In past releases of the Oracle Utilities Application Framework, the userid used for authentication and authorization was limited to eight (8) characters in length. This mirrored what the market required in the past with LAN userids and even legacy userids being that length. The technology market has since progressed to longer userid lengths. It is very common to hear that email addresses are being used as credentials for production systems.
To achieve this in past versions of the Oracle Utilities Application Framework, sites had to introduce a short userid (8 characters in length) as an alias in your preferred security store. You then configured your J2EE Web Application Server to use the alias as credentials. This sometimes was a standard feaure of the security store and/or the J2EE Web Application Server, if you were lucky. If not, some java code has to be written to implement the solution.

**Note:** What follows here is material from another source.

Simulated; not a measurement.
{"formula": "La2RhIrGe4", "space_group": "Amm2", "property": "electric field gradients and quadrupole couplings", "method": {"name": "r²SCAN", "program": "our DFT code", "known_error": "In our tests on 74 crystals, 83 quadrupole couplings of various elements lay typically 10% from the measured ones, and within 25% four times in five, though small ones can be far off."}, "notes": ["The gradients are for atoms at rest. Vzz is the tensor's principal value of largest size. A coupling is the size of eQVzz/h, for the isotope's tabulated quadrupole moment Q (Stone, IAEA, INDC(NDS)-0833, 2021). A site's number counts its element's sites in the structure's order. The gradients are calculated with harder PAW data than usual, which can change the gradients at elements other than Ir by about a tenth.", "Spin–orbit coupling is left out, which can move the gradients at and beside Ir. In our tests it moved some heavy elements' by next to nothing, and Bi's in Bi₂Se₃ by over half.", "The gradient at Ir is less sure than the known error says. In our repeats of gradients over 0.3 × 10²¹ V/m² that passed our other checks, our DFT code's and VASP's sizes differed by over a quarter at 17 of 48 sites of Ni and 12 of 44 of Ir, against 4% of all others."], "caution": "Some of these results are doubtful; see the notes after them.", "structure": {"cell": {"a": 4.375, "b": 4.405, "c": 17.252}, "sites": [["La", "2a", 0, 0, 0], ["La", "2b", 0.5, 0, 0.2175], ["Rh", "2a", 0, 0, 0.7895], ["Ir", "2b", 0.5, 0, 0.4284], ["Ge", "2a", 0, 0, 0.3584], ["Ge", "2a", 0, 0, 0.6497], ["Ge", "2b", 0.5, 0, 0.5679], ["Ge", "2b", 0.5, 0, 0.858]], "relaxed_in": "r²SCAN", "starting_structure": "a calculated one from the Open Quantum Materials Database"}, "values": {"sites": {"La1": {"Vzz_1e21_V_per_m2": 4.03, "asymmetry": 0.25, "isotope": "139La", "quadrupole_coupling_size_MHz": 20.1, "highest_NQR_line_MHz": 4.27}, "La2": {"Vzz_1e21_V_per_m2": 2.82, "asymmetry": 0.51, "isotope": "139La", "quadrupole_coupling_size_MHz": 14.0, "highest_NQR_line_MHz": 2.93}, "Rh": {"Vzz_1e21_V_per_m2": -2.62, "asymmetry": 0.37}, "Ge1": {"Vzz_1e21_V_per_m2": -5.31, "asymmetry": 0.74, "isotope": "73Ge", "quadrupole_coupling_size_MHz": 25.2, "highest_NQR_line_MHz": 4.0}, "Ge2": {"Vzz_1e21_V_per_m2": 10.8, "asymmetry": 0.02, "isotope": "73Ge", "quadrupole_coupling_size_MHz": 51.0, "highest_NQR_line_MHz": 8.49}, "Ge3": {"Vzz_1e21_V_per_m2": 9.95, "asymmetry": 0.22, "isotope": "73Ge", "quadrupole_coupling_size_MHz": 47.1, "highest_NQR_line_MHz": 7.83}, "Ge4": {"Vzz_1e21_V_per_m2": -5.22, "asymmetry": 0.03, "isotope": "73Ge", "quadrupole_coupling_size_MHz": 24.7, "highest_NQR_line_MHz": 4.12}}}, "ground_state": {"method": "r²SCAN", "program": "our DFT code", "energy_above_hull_meV_per_atom": 1, "magnetic_order": "none"}, "notes_on_the_results": {"notes": ["At Ir, a coarser mesh of k-points changes the gradient by 9%.", "By Löwdin's projections, Ir's d orbitals hold 8.08 electrons, and dxy + dx²−y² − (dxz + dyz)/2 − dz² is −0.05, with z along the axis of Vzz. These counts move charge from anions to cations, so they compare only between sites with like neighbours, and to about 0.03 electron. A positive imbalance makes Vzz more positive, but uneven p orbitals, which aren't counted, often outweigh it.", "At La1, La2, Rh, Ge1, Ge2, Ge3 and Ge4, a coarser mesh of k-points may change the gradient by up to a quarter, or by 0.04 × 10²¹ V/m² where it is small.", "Where the asymmetry is near 1, Vzz's sign and axis say little."]}, "run_times": {"this_property": ["Our DFT code, r²SCAN single point with electric field gradients, 2 runs (8 atoms, 800 eV cutoff): 79 s (1,188 k-points) and 2.4 min (2,560 k-points) on 16 vCPUs (AMD EPYC).", "Our DFT code, r²SCAN single point (8 atoms, 512 k-points): 54 s on 4 vCPUs (AMD EPYC).", "Together these used 63 vCPU-minutes."]}}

In Oracle Utilities Application Framework 4 we introduced a new attribute on the user object called Login Id. The Login Id can be up to 256 characters in length and is an alternative to the existing userid stored on the user object. This means the Oracle Utilities Application Framework can support both long and short userids.

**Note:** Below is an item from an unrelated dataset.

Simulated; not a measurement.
{"formula": "Ca2NiIrN2", "space_group": "Pmmm", "property": "magnetic ground state among collinear orders", "method": {"name": "r²SCAN", "program": "dft", "known_error": "On metals of V to Ni other than oxides and halides in our tests, it told rightly whether a magnet has a net moment or is an antiferromagnet in 82 of 96, made strong magnets' net moments 14% too large on average, and gave moments to 13 of 22 that have no magnetic order. Its competing phases and elements may have used any of our builds. Put on one zero, their energies agreed within 0.13 meV per atom in nine of ten, but about one magnetic run in fifty ended in another state."}, "notes": ["The moments are spins alone, and a site's is that within a sphere whose radius is about 0.4 of its atom's shortest bond.", "A label such as N2 counts that element's sites, in the structure's order.", "The values with spin–orbit coupling rest on a further run, with no atom moved and the spins started along c. All the others leave it out."], "caution": "Some of these results are doubtful; see the notes after them.", "structure": {"cell": {"a": 3.523, "b": 3.712, "c": 7.156}, "sites": [["Ca", "2q", 0, 0, 0.244], ["Ni", "1f", 0.5, 0.5, 0], ["Ir", "1h", 0.5, 0.5, 0.5], ["N", "1d", 0.5, 0, 0.5], ["N", "1e", 0, 0.5, 0]], "relaxed_in": "r²SCAN", "starting_structure": "a calculated one from the Open Quantum Materials Database"}, "values": {"magnetic_order": "antiferromagnetic", "kind_of_order_is_decided_in_this_method": false, "net_moment_μB_per_formula_unit": 0.0, "site_moments_μB": {"Ni": [0.1, -0.1], "N2": [0.03, -0.03]}, "with_spin_orbit": {"sizes_of_spin_moments_μB": {"Ni": 0.15}}, "without_it_on_the_same_k_points": {"sizes_of_spin_moments_μB": {"Ni": 0.16}}, "list_of_orders": [{"order": "parallel spins", "energy_meV_per_magnetic_atom": 0}, {"order": "no moments", "energy_meV_per_magnetic_atom": 1.2}, {"order": "the ground state's order (spins opposed in all of the Ni–Ni pairs at 7.15 Å)", "energy_meV_per_magnetic_atom": 1.5}]}, "ground_state": {"method": "r²SCAN", "program": "dft", "energy_above_hull_meV_per_atom": 28}, "notes_on_the_results": {"notes": ["By their coarse meshes of k-points, the list's energies can be several meV off.", "The crystal lies 28 meV per atom above another structure of this formula, one from our own calculations in space group P4_2/mnm.", "The magnetic order is undecided, since the lowest states are too close to rank with confidence. The values are for one of them. Spins are parallel out to 7.05 Å, and opposed in all of the Ni–Ni pairs at 7.16 Å and in none at 7.42 Å. The spins form alternating (001) layers, 7.2 Å apart. The pairs that N bridges at over 140° are Ni–N–Ni at 3.52 Å (180°), all parallel. Only some starts reach its moments, and DFT often gives such a metal moments that the real one lacks, so this one's may not be real.", "This is the lowest state found from ten collinear starts. The list's distances and energies, per Ni, are from rougher runs with fewer k-points, on the structure relaxed from parallel spins. With the two compared states relaxed and with the full k-points, this state lies 1.3 meV per Ni below the state without moments."]}}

For backward compatibility we use the Login Id for authentication but the short userid for authorization and auditing. The user object within the Oracle Utilities Application Framework holds the translation. Backward compatibility is always a consideration in any of our designs for future or changed functionality. You will see reference to this fact in the blog entries I will be composing over the next few months.
We have also thought about the flexibility in implementing this feature.
- The Login Id can be the same value of the Userid (the default for backward compatibility) or can be different.
- Both the Login Id and Userid have to be unique. This avoids sharing of credentials and is also backward compatible.
- You can manually enter the Login Id or provision it from Oracle Identity Manager (or other tool).
- If you use the Login Id only, then we will not autogenerate a short userid automatically as the rules for this can vary from site to site. You have a number of options there. Most Identity provisioning tools can generate a short userid at user creation time and this can be used. If you do not use provisioning tools, then you can write a class extension using the SDK to autoegenerate the userid based upon your sites preference. When we designed the feature there were lots of styles of generating userids (random, initial and surname, numbers etc). We could not really see a clear winner in that respect so we just allowed the extension to be inserted in if necessary. Most customers indicated to us that identity provisioning was the preferred way. This is why we released an Oracle Identity Manager integration with the framework.
- The Login id is case sensitive now which was not supported under userid.
The introduction of the Login Id allows the product to offer flexible options when configuring security whilst maintaining backward compatibility.